I'm just trying to understand why I thought this

I never really remember the Sylow stuff. I have three other guesses as to why you might have thought it, though:

1. It's true for vector spaces.
2. It's "often" true for abelian groups (e.g. if the quotient is torsion free)
3. There is an isomorphism of sets between G and H (+) G/H

(For the third point, I'm pretty sure I'm using the axiom of choice)

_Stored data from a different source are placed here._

DFT results

When NbIrGe (space group Pnma) is calculated with DFT (r2SCAN), the net moment is 0.0 μB/atom. We ran DFT (r2SCAN) on Ni5Be (space group P2/m) (remark: the magnetic order is undecided) and found that its net moment is 0.5 μB/atom. We ran DFT (r2SCAN) on Ba3CaTb8Pd4O20 (space group I4/m) (remark: 4f moments left out) and found that its net moment is 0.0 μB/atom. We ran DFT (r2SCAN) on RbNbB2O6 (space group Cm) and found that its net moment is 0.0 μB/atom. We ran r2SCAN+D4 on Zn2SiSb2I2 (space group P-4m2) and found that its net moment is 0.0 μB/atom. When Rb2TeI6 (space group Fm-3m) is calculated with r2SCAN+rVV10, the net moment is 0.0 μB/atom. When Pd4PtSnP (space group Pmma) is calculated with DFT (r2SCAN), the net moment is 0.0 μB/atom. When BaSiN2 (space group Cmce) is calculated with DFT (r2SCAN), the net moment is 0.0 μB/atom. When CsCl-type TiBe is calculated with r2SCAN+rVV10, the net moment is 0.0 μB/atom. We ran DFT (r2SCAN) on Pd4Zn (space group I4/m) (remark: the magnetic order is undecided) and found that its net moment is 0.1 μB/atom. We ran DFT (r2SCAN) on CsLiWO4 (space group P2_1/c) and found that its net moment is 0.0 μB/atom. We ran r2SCAN+rVV10 on ZrCu2Zn (space group Fm-3m) and found that its net moment is 0.0 μB/atom. When SrCCl (space group P-3m1) is calculated with r2SCAN+rVV10, the net moment is 0.0 μB/atom. We ran r2SCAN+rVV10 on Na2PtGa (space group F-43m) and found that its net moment is 0.0 μB/atom. When LiMgN (space group Fddd) is calculated with r2SCAN+rVV10, the net moment is 0.0 μB/atom. When SrZrN2 (space group R-3m) is calculated with r2SCAN+rVV10, the net moment is 0.0 μB/atom. We ran r2SCAN+rVV10 on CoTh2N3 (space group Immm) and found that its net moment is 0.0 μB/atom. When PbSnF8 (space group P4/mmm) is calculated with r2SCAN+rVV10, the net moment is 0.0 μB/atom. When GdY2Zn3 (space group P4/mmm) is calculated with DFT (r2SCAN), the net moment is 1.3 μB/atom. When GaAlF6 (space group R-3) is calculated with DFT (r2SCAN), the net moment is 0.0 μB/atom. We ran HSE06+D3 on BiBr3 (space group C2/m) and found that its net moment is 0.0 μB/atom. We ran r2SCAN+rVV10 on InAsO4 (space group P2_1/c) and found that its net moment is 0.0 μB/atom. When Ag2WTe4 (space group I-42m) is calculated with r2SCAN+rVV10, the net moment is 0.0 μB/atom. When ZnF2 (space group P-3m1) is calculated with r2SCAN+rVV10, the net moment is 0.0 μB/atom.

* CsCl-type RhSc: r2SCAN density 7.425 g/cm³, mean distance to the nearest neighbour 2.780 Å, lattice constant a 3.210 Å, mean distance from the Sc site to its 8 nearest neighbours 2.780 Å [expt.: a = 3.206 Å (CsCl type)]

Computed values

MoIrAl in Imma, (001) surface, 11.2 Å film; hybrid DFT (HSE06) (remark: doubtful: it includes the strain energy of another functional's geometry); surface energy 2.13 J m⁻²
strontium selenite(100) surface in Pnma, 6.2 Å film; DFT (LDA) (remark: doubtful: it includes the strain energy of another functional's geometry); surface energy 0.38 J m⁻²
InPtSr(010) surface in Pnma, 6.8 Å film; DFT (r2SCAN); surface energy 0.84 J m⁻²
NbVB in I4/mmm, (001) surface, 6.5 Å film; rVV10+SOC; surface energy 3.11 J m⁻²
InV2(110) surface in I4/mmm, 11.2 Å film; PET-OMAD-S (machine-learned potential); surface energy 1.75 J m⁻²
Ni5Pt(110) surface in P4/mmm, 5.5 Å film; DFT (PBEsol); surface energy 2.48 J m⁻²
BaPt in P63/mmc, (11-20) surface, 10.0 Å film; PET-OMat-S (machine-learned potential); surface energy 0.49 J m⁻²
PtIrYSi2(100) surface in P4/nmm, 8.2 Å film; HSE12 (remark: doubtful: it includes the strain energy of another functional's geometry); surface energy 1.99 J m⁻²
Ga3MgCa(100) surface in I-4m2, 8.5 Å film; DFT (LDA) (remark: doubtful: it includes the strain energy of another functional's geometry); surface energy 1.00 J m⁻²
Rh2MgSi(001) surface in Cmcm, 17.5 Å film; HISS (remark: doubtful: it includes the strain energy of another functional's geometry); surface energy 1.89 J m⁻²
ordered Mg0.5Hg0.25Zn0.25S(11-20) surface in P3m1, 8.0 Å film; hybrid DFT (HSE06); surface energy 0.41 J m⁻²
CuBO2(110) surface in I-42d, 9.1 Å film; r2SCAN+D3(BJ)-ATM; surface energy 0.71 J m⁻²
CuPtLa2Ge4(010) surface in Amm2, 10.9 Å film; hybrid DFT (HSE06) (remark: doubtful: it includes the strain energy of another functional's geometry); surface energy 1.17 J m⁻²
Al3Pt4Sc(11-20) surface in R-3m, 6.4 Å film; DFT (PBEsol); surface energy 1.57 J m⁻²
SnTa2O6(110) surface in C2/m, 10.6 Å film; MACE-MPA-0 (machine-learned potential); surface energy 0.53 J m⁻²
MgRb2Cl2Br2(100) surface in I4/mmm, 7.5 Å film; DFT (PBEsol); surface energy 0.22 J m⁻²
Au3Cu2In in Cmmm, (010) surface, 6.5 Å film; hybrid DFT (HSE06) (remark: doubtful: it includes the strain energy of another functional's geometry); surface energy 0.73 J m⁻²
Ge3SiC(010) surface in Cm, 7.3 Å film; optB88-vdW (remark: doubtful: it includes the strain energy of another functional's geometry); surface energy 1.08 J m⁻²
BiWSc2O8(010) surface in Cmmm, 6.9 Å film; DFT (PBEsol); surface energy 0.48 J m⁻²
AuCa2N(110) surface in Cmcm, 6.8 Å film; DFT (LDA) (remark: doubtful: it includes the strain energy of another functional's geometry); surface energy 1.16 J m⁻²
Li2Ba2SbBi in P-6m2, (11-20) surface, 4.9 Å film; hybrid DFT (HSE06); surface energy 0.53 J m⁻²
SnFeRuZr(110) surface in F-43m, 11.1 Å film; r2SCAN+rVV10 (remark: doubtful: it includes the strain energy of another functional's geometry); surface energy 2.06 J m⁻²
TaNb2W3 in P4/mmm, (110) surface, 9.1 Å film; optB88-vdW (remark: doubtful: it includes the strain energy of another functional's geometry); surface energy 2.89 J m⁻²
tetragonal yttrium dicarbide(001) surface in I4/mmm, 9.2 Å film; MACE-MPA-0 (machine-learned potential); surface energy 1.48 J m⁻²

Calculated properties

Sr(PF6)2 (P-4m2) / r2SCAN+rVV10 / magnetic moment per atom 0.00 μB/atom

Formula & Symmetry & System & Functional & Remark & Result & measured \\
\hline
Li₂SnI₄ & P1̄ & neutral Li self-interstitial, 35-atom supercell, elemental reference states & r2SCAN meta-GGA & doubtful: it includes the strain energy of another functional's geometry & energy of formation -0.33 eV & - \\
Bi5SbS3Te6 & Cm & sheet, 1 layer & HISS+SOC & doubtful & E_vac − E_CBM 4.96 eV & - \\
PtPdCu₂(110) & Fm3̄m & thickness t = 4.2 Å & r2SCAN meta-GGA & - & electron work function 5.18 eV & - \\
Hf₂Si(101̄0) & P6̄2m & thickness t = 12.5 Å & DFT (PBEsol) & - & surface energy per unit area 2.35 J m-2 & - \\
K₂AgSb & Cmcm & - & HSE06 hybrid DFT & - & atomic volume 34.9 Å³ per atom & K2AgSb (C2221): volume = 33.97 Å³/atom (diffraction) \\
VPO5 & - & neutral V vacancy in a sheet, 28-atom cell & r2SCAN+D3(BJ) & doubtful & calculated largest spacing between adjacent energy levels near the Fermi level 1.053 eV & - \\
majindeite (Mg₂Mo₃O₈) & - & Mg-site Sr (4-fold site), 1/4 substitution & DFT (PBEsol) & doubtful: this method may have relaxed the cell to another structure than the given one & electronic DOS in a window of about ±0.4 eV centered on the Fermi energy 0.096 states/eV per atom & - \\
VRhNi₂ & P4/mmm & - & r2SCAN+rVV10 & - & atomic volume 11.7 Å³ per atom & - \\
ordered In₀.₈Ga₀.₂As₀.₂Sb₀.₈(100) & Imm2 & thickness t = 9.0 Å & HSE06 hybrid DFT & - & E_vac − E_CBM 3.82 eV & - \\
rock salt SrS(110) & Fm3̄m & thickness t = 6.3 Å & HSE06 hybrid DFT & - & calculated energy band gap 2.22 eV & bulk SrS (Fm-3m): band gap = 4.1 eV (298 K) \\
TiMn₂O₆ & P3̄1m & - & r2SCAN meta-GGA & not the ground state & maximum local spin moment 2.580 μ_B & - \\
TiReMoS₃Se₃ & Cm & - & DFT-LDA & - & formation energy -0.92 eV per atom & - \\
Ca₆AgGa₅(010) & Cmmm & thickness t = 23.0 Å & HSEsol & doubtful: it includes the strain energy of another functional's geometry & surface energy per unit area 0.82 J m-2 & - \\
TiIrCo₂ & P4/mmm & Ti-site Zr, 1/8 substitution & HSE06 hybrid DFT & - & energy of substitution 0.37 eV & - \\
MgY3Ag4 & P4/mmm & neutral Y vacancy (site 1 of 3), 32-atom cell & r2SCAN meta-GGA & - & electronic DOS in a window of about ±0.4 eV centered on the Fermi energy 0.684 states/eV per atom & - \\
AgCu2PS4 & Pmn21 & Mn substituting for P, 1 in 4 & TM & doubtful & calculated largest spacing between adjacent energy levels near the Fermi level 0.246 eV & - \\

Computed values

RPBE//rev-vdW-DF2 gives the elementary step CH2NH* + * → CH2* + NH* on Mo(110) (remark: not checked against measurements) a ΔEr (each adsorbed species calculated separately) of -0.94 eV.
r2SCAN+rVV10//rev-vdW-DF2 predicts that the reaction RuF5* + Si* → RuF4* + SiF* on Ru(0001) (remark: this method puts whole depositions too far uphill) has a ΔEr (each adsorbed species calculated separately) of -1.63 eV.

Simulation summary

HSE06 hybrid DFT run on Li2MoO6Ti (Pnn2, No. 34) finished: calculated minimum direct band gap = 3.19 eV
HSE06 hybrid DFT run on LaS2Tl (R-3m, No. 166) finished: calculated minimum direct band gap = 3.20 eV
DFT (PBEsol) run on Pb2BiF7 (Cm) finished: calculated minimum direct band gap = 4.67 eV
HSE06 hybrid DFT run on chalcopyrite BCuSe2 finished: calculated minimum direct band gap = 2.39 eV
HSE06+D3 run on BrMoSe (F-43m, No. 216) finished: calculated minimum direct band gap = 1.78 eV, density = 6.83 g/cm³, decomposition energy ΔEd (compound minus competing phases) = 20 meV per atom
HSE06 hybrid DFT run on 3R-WS2 (R3m) finished: calculated minimum direct band gap = 2.30 eV [experiment: smallest direct gap = 2.06 eV (3R, 77 K, A exciton transition energy, exciton binding not added)]
HSE06 hybrid DFT run on Al2Ge2MgSe6 (I-42m, No. 121) finished: calculated minimum direct band gap = 2.73 eV
HSE06 hybrid DFT run on Li2O3Pb (C2/m, No. 12) finished: calculated minimum direct band gap = 3.19 eV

Calculations on an ordered monolayer of the phosphonic acid C6H7O3P (R-PO(OH)2 → RPO3H* + ½ H2, R = phenyl) on bare Cu(111) (3.64 molecules per nm², 1 per cell) with optB88-vdW on rev-vdW-DF2 geometries (remark: this kind of calculation missed its lab check; such changes were mostly too negative; noisy by about 0.05 eV) yield a Φ_coated − Φ_uncoated of -1.25 eV.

Simulation summary

* YCu$_2$O$_4$ in C2/c, monoclinic: PBE net moment 0.00 μB/atom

First-principles data

| Formula | Space group | System | Method | Remark | Least direct gap by G0W0 from r2SCAN [eV] | Excess of the least direct gap over the band gap by G0W0 from r2SCAN [eV] | expt. |
|---|---|---|---|---|---|---|---|
| AgRhS2 | P21/m | start: r²SCAN | G₀W₀@r2SCAN | - | 1.62 | 0.29 | - |
| ordered BeGe0.5Si0.5N2 | I-4 | start: r²SCAN | G₀W₀@r2SCAN | - | 5.52 | 0.11 | - |
| orthorhombic silicon diarsenide | - | start: r²SCAN | G₀W₀@r2SCAN | - | 1.82 | 0.12 | - |
| Zn2TaN3 | Cmc21 | start: r²SCAN | G₀W₀@r2SCAN | - | 3.72 | 0.08 | - |
| Hf2CsCl9 | P2/c | - | G₀W₀@r2SCAN | - | 6.83 | 0.06 | - |
| InScS3 | Cmc21 | start: r²SCAN | G₀W₀@r2SCAN | - | 3.42 | 0.10 | - |
| SrGeO3 (strontium metagermanate) | Pm-3m | start: r²SCAN | G₀W₀@r2SCAN | - | 3.48 | 0.74 | smallest direct gap = 3.5 eV (cubic perovskite) |
| Ca2Ga2O5 | Ima2 | start: r²SCAN | G₀W₀@r2SCAN | - | 4.79 | 0.00 | - |
| TiGeO4 | Cmmm | start: r²SCAN | G₀W₀@r2SCAN | - | 3.19 | 0.00 | - |
| Al2Se2S | Imm2 | start: r²SCAN | G₀W₀@r2SCAN | - | 3.89 | 0.00 | - |
| TbSb3Se6 | P21/m | start: r²SCAN | G₀W₀@r2SCAN | 4f levels left out | 1.19 | 0.05 | - |
| Rb2Zn3GeP4 | C222 | start: r²SCAN | G₀W₀@r2SCAN | - | 1.03 | 0.00 | - |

First-principles data

(NO₂)OsF₆ (No. 65) by r2SCAN+rVV10 → magnetization M 0.00 μ_B/atom
Sc₂AlGe₂ (No. 12) by r²SCAN → CIE 1976 lightness 77, a* 0.00, b* 1, colour coordinate C* (CIELAB) 1
Zr₃Zn (No. 123) by r²SCAN → shortest Zr–Zn distance 2.91 Å, distance between nearest zirconium atoms 3.18 Å
MgFe₆P₄ (No. 187) by r²SCAN → formation energy per atom -0.38 eV per atom
CrW₃(PO₄)₆ (No. 1) by r2SCAN+U → distance to the convex hull 4 meV per atom, crystallographic density Dx 4.21 g/cm3
Ca₂AgGe (No. 225) by r²SCAN → CIE 1976 lightness 78, a* 3, b* -1, colour coordinate C* (CIELAB) 3
Ba₂V₂O₇ (No. 2) by r²SCAN → B/G 2.21, longitudinal wave speed cL 4.10 km s⁻¹, transverse elastic wave velocity vt 2.18 km s⁻¹, average sound speed v_avg 2.43 km s⁻¹, T_Debye 285 K, amorphous limit of the lattice thermal conductivity 0.73 W/(m K)
Mn₃Ge₂ (No. 166) by r²SCAN → d ln M/d ln V 1.31, hydrostatic bulk modulus 71.8 GPa
BaSr₂CaSb₂O (No. 107) by r2SCAN+rVV10 → energy offset between the first and second valence bands 0.00 eV
C12H6O4·2H2O (P-1) by r2SCAN+rVV10 shifted to the HSE06 gap → long-wavelength refractive index 1.89, high-frequency relative permittivity 3.59, refractive index n (λ = 589 nm) 2.02, long-wavelength refractive-index anisotropy 0.855, refractive-index anisotropy at 589 nm 1.087, E_onset (direct absorption, α = 1/μm) 3.66 eV
La₂Fe₂S₅ (No. 36) by r²SCAN → bulk modulus K 78 GPa
Rh2PtGa2 (P-3m1) by r²SCAN → EFG tensor eigenvalue Vzz for Rh -0.83 ×10²¹ V/m², ηQ(Rh) 0.00, EFG tensor eigenvalue Vzz for Ga 1.58 ×10²¹ V/m², ηQ(Ga) 0.00, Ga NQCC (absolute value) 6.52 MHz, highest pure quadrupole resonance frequency of gallium 3.26 MHz
Au₈Ga₂Si (No. 12) by r²SCAN → imaginary part of the interband dielectric function at 0.5 eV 110, imaginary part of the interband dielectric function at 0.75 eV 71, imaginary part of the interband dielectric function at 1 eV 58, imaginary part of the interband dielectric function at 1.25 eV 42, imaginary part of the interband dielectric function at 1.5 eV 38, imaginary part of the interband dielectric function at 2 eV 22
Ti₂Au₆Zn (No. 12) by r²SCAN → 3d orbital population per Ti atom (occupied states) 2.9, band center ε_3d − EF of occupied Ti states -2.17 eV, 5d orbital population per Au atom (occupied states) 9.6, band center ε_5d − EF of occupied Au states -5.06 eV, 3d orbital population per Zn atom (occupied states) 10, band center ε_3d − EF of occupied Zn states -7.62 eV
EuBi₂O₄I (No. 123) by r²SCAN → n-type DOS effective mass 9.5 mₑ, effective density of states in the conduction band at 300 K 7.4e+20 cm^-3, gap to the next-higher conduction band in the same spin channel 1.14 eV, hole effective mass 0.95 mₑ, effective hole mass for density of states calculations 3.7 mₑ, valence-band effective DOS at 300 K 1.8e+20 cm^-3
C14H16FN5O3 (P-1) by r2SCAN+rVV10 → mean Bader basin volume V_Bader of C 8.6 Å³, mean Bader basin volume V_Bader of H 5.2 Å³, mean Bader basin volume V_Bader of O 14.8 Å³, mean Bader basin volume V_Bader of N 13.2 Å³, mean Bader basin volume V_Bader of F 15.4 Å³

DFT results

compound  space group  method  result
Cu3BSe4  I-42m  DFT (r2SCAN)  crystallographic density D<sub>x</sub> 5.79 g/cm3; E<sub>hull</sub> (compound itself excluded from the hull) -12 meV/atom; cohesive energy (E<sub>coh</sub>) 3.72 eV per atom; Fermi-level density of states 0.58 per eV per atom
CaTlCsO<sub>3</sub>  C2/c, #15  DFT (r2SCAN)  crystallographic density D<sub>x</sub> 6.35 g/cm3; E<sub>hull</sub> (compound itself excluded from the hull) 7 meV/atom; cohesive energy (E<sub>coh</sub>) 4.01 eV per atom
orthorhombic Sr2Ge  Pnma  DFT (r2SCAN)  crystallographic density D<sub>x</sub> 4.08 g/cm3; E<sub>hull</sub> (compound itself excluded from the hull) -59 meV/atom; cohesive energy (E<sub>coh</sub>) 3.14 eV per atom
Ta<sub>2</sub>Te<sub>3</sub>  C2/m, #12  r2SCAN+rVV10  crystallographic density D<sub>x</sub> 9.34 g/cm3; E<sub>hull</sub> (compound itself excluded from the hull) -20 meV/atom; cohesive energy (E<sub>coh</sub>) 5.26 eV per atom; Fermi-level density of states 0.32 per eV per atom
CoMoB  Pnma, #62  DFT (r2SCAN)  crystallographic density D<sub>x</sub> 9.11 g/cm3; E<sub>hull</sub> (compound itself excluded from the hull) 5 meV/atom; cohesive energy (E<sub>coh</sub>) 5.90 eV per atom; Fermi-level density of states 0.26 per eV per atom
Sc4Se3S  Cmmm  DFT-PBEsol  crystallographic density D<sub>x</sub> 4.90 g/cm3; E<sub>hull</sub> (compound itself excluded from the hull) 43 meV/atom; Fermi-level density of states 0.50 per eV per atom
Pt<sub>8</sub>La<sub>2</sub>As  Amm2, #38  DFT (r2SCAN)  crystallographic density D<sub>x</sub> 15.17 g/cm3; E<sub>hull</sub> (compound itself excluded from the hull) -31 meV/atom; cohesive energy (E<sub>coh</sub>) 6.05 eV per atom; Fermi-level density of states 0.41 per eV per atom
Nb<sub>4</sub>ScC<sub>4</sub>  C2/m, #12  DFT (r2SCAN)  crystallographic density D<sub>x</sub> 6.84 g/cm3; E<sub>hull</sub> (compound itself excluded from the hull) 22 meV/atom; cohesive energy (E<sub>coh</sub>) 7.41 eV per atom; Fermi-level density of states 0.29 per eV per atom
Au<sub>4</sub>Ta  I4/mmm, #139  DFT (r2SCAN)  crystallographic density D<sub>x</sub> 18.42 g/cm3; E<sub>hull</sub> (compound itself excluded from the hull) -4 meV/atom; cohesive energy (E<sub>coh</sub>) 4.39 eV per atom; Fermi-level density of states 0.40 per eV per atom
Ti<sub>2</sub>AsTe<sub>2</sub>  R-3m, #166  DFT (r2SCAN)  crystallographic density D<sub>x</sub> 5.91 g/cm3; E<sub>hull</sub> (compound itself excluded from the hull) -3 meV/atom; cohesive energy (E<sub>coh</sub>) 4.28 eV per atom; Fermi-level density of states 0.45 per eV per atom
Pa<sub>3</sub>Ge  Pm-3m, #221  DFT (r2SCAN)  crystallographic density D<sub>x</sub> 14.19 g/cm3; E<sub>hull</sub> (compound itself excluded from the hull) 21 meV/atom; cohesive energy (E<sub>coh</sub>) 6.07 eV per atom; Fermi-level density of states 1.87 per eV per atom
Ir<sub>9</sub>La<sub>2</sub>B<sub>6</sub>  P6/mmm, #191  DFT (r2SCAN)  crystallographic density D<sub>x</sub> 14.29 g/cm3; E<sub>hull</sub> (compound itself excluded from the hull) -64 meV/atom; cohesive energy (E<sub>coh</sub>) 7.06 eV per atom; Fermi-level density of states 0.22 per eV per atom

Or, maybe you're partially remembering a general theorem:

If there is a group homomorphism f : G/H --> G with the property that f(x) = x (mod H), then G is isomorphic to H (+) G/H​

 

[markiv]

Well this is what I was thinking. If G is a FG Abelian group, then it can be decomposed as $$G \cong \mathbb{Z}^r \oplus \mathbb{Z}_{p_1^{\alpha_1}} \oplus \cdots \oplus \mathbb{Z}_{p_n^{\alpha_n}}$$ where $$n = p_1^{\alpha_1}\cdots p_n^{\alpha_n}$$, and where $$p_i$$ are (not necessarily distinct) primes. So if $$H$$ is q-Sylow, then $$H$$ has to be of the form $$H \cong \mathbb{Z}_{q^\beta_1} \oplus \cdots \oplus \mathbb{Z}_{q^\beta_m}$$. All summands in the decomposition of $$G$$ that are q-groups must be included in the decomposition of $$H$$, otherwise $$H$$ would not be q-Sylow. But that means, if I mod out by $$H$$, then I am killing entire summands in $$G$$. I think that means then that $$G \cong G/H \oplus H$$. On the other hand, if I didn't factor out a Sylow subgroup, then I'd be leaving parts here and there in some of the summands of $$G$$. Like in the cyclic group of order 4, the whole group itself is the only summand. And so $$\mathbb{Z}_2$$ is not Sylow in $$\mathbb{Z}_4$$, so I wouldn't be killing off a whole summand if I mod out by that. $$\mathbb{Z}_2$$ would still remain. At least I think this makes sense :tongue:

 

[markiv]

Should be $$H \cong \mathbb{Z}_{q^\beta_1} \oplus \cdots \oplus \mathbb{Z}_{q^\beta_m}$$

Wait actually... FG Abelian groups are nilpotent, and a group is nilpotent if and only if it is a direct sums of its Sylow subgroups. So $$G \cong G/H \oplus H$$ if $$H$$ is a Sylow subgroup of nilpotent group $$G$$ ?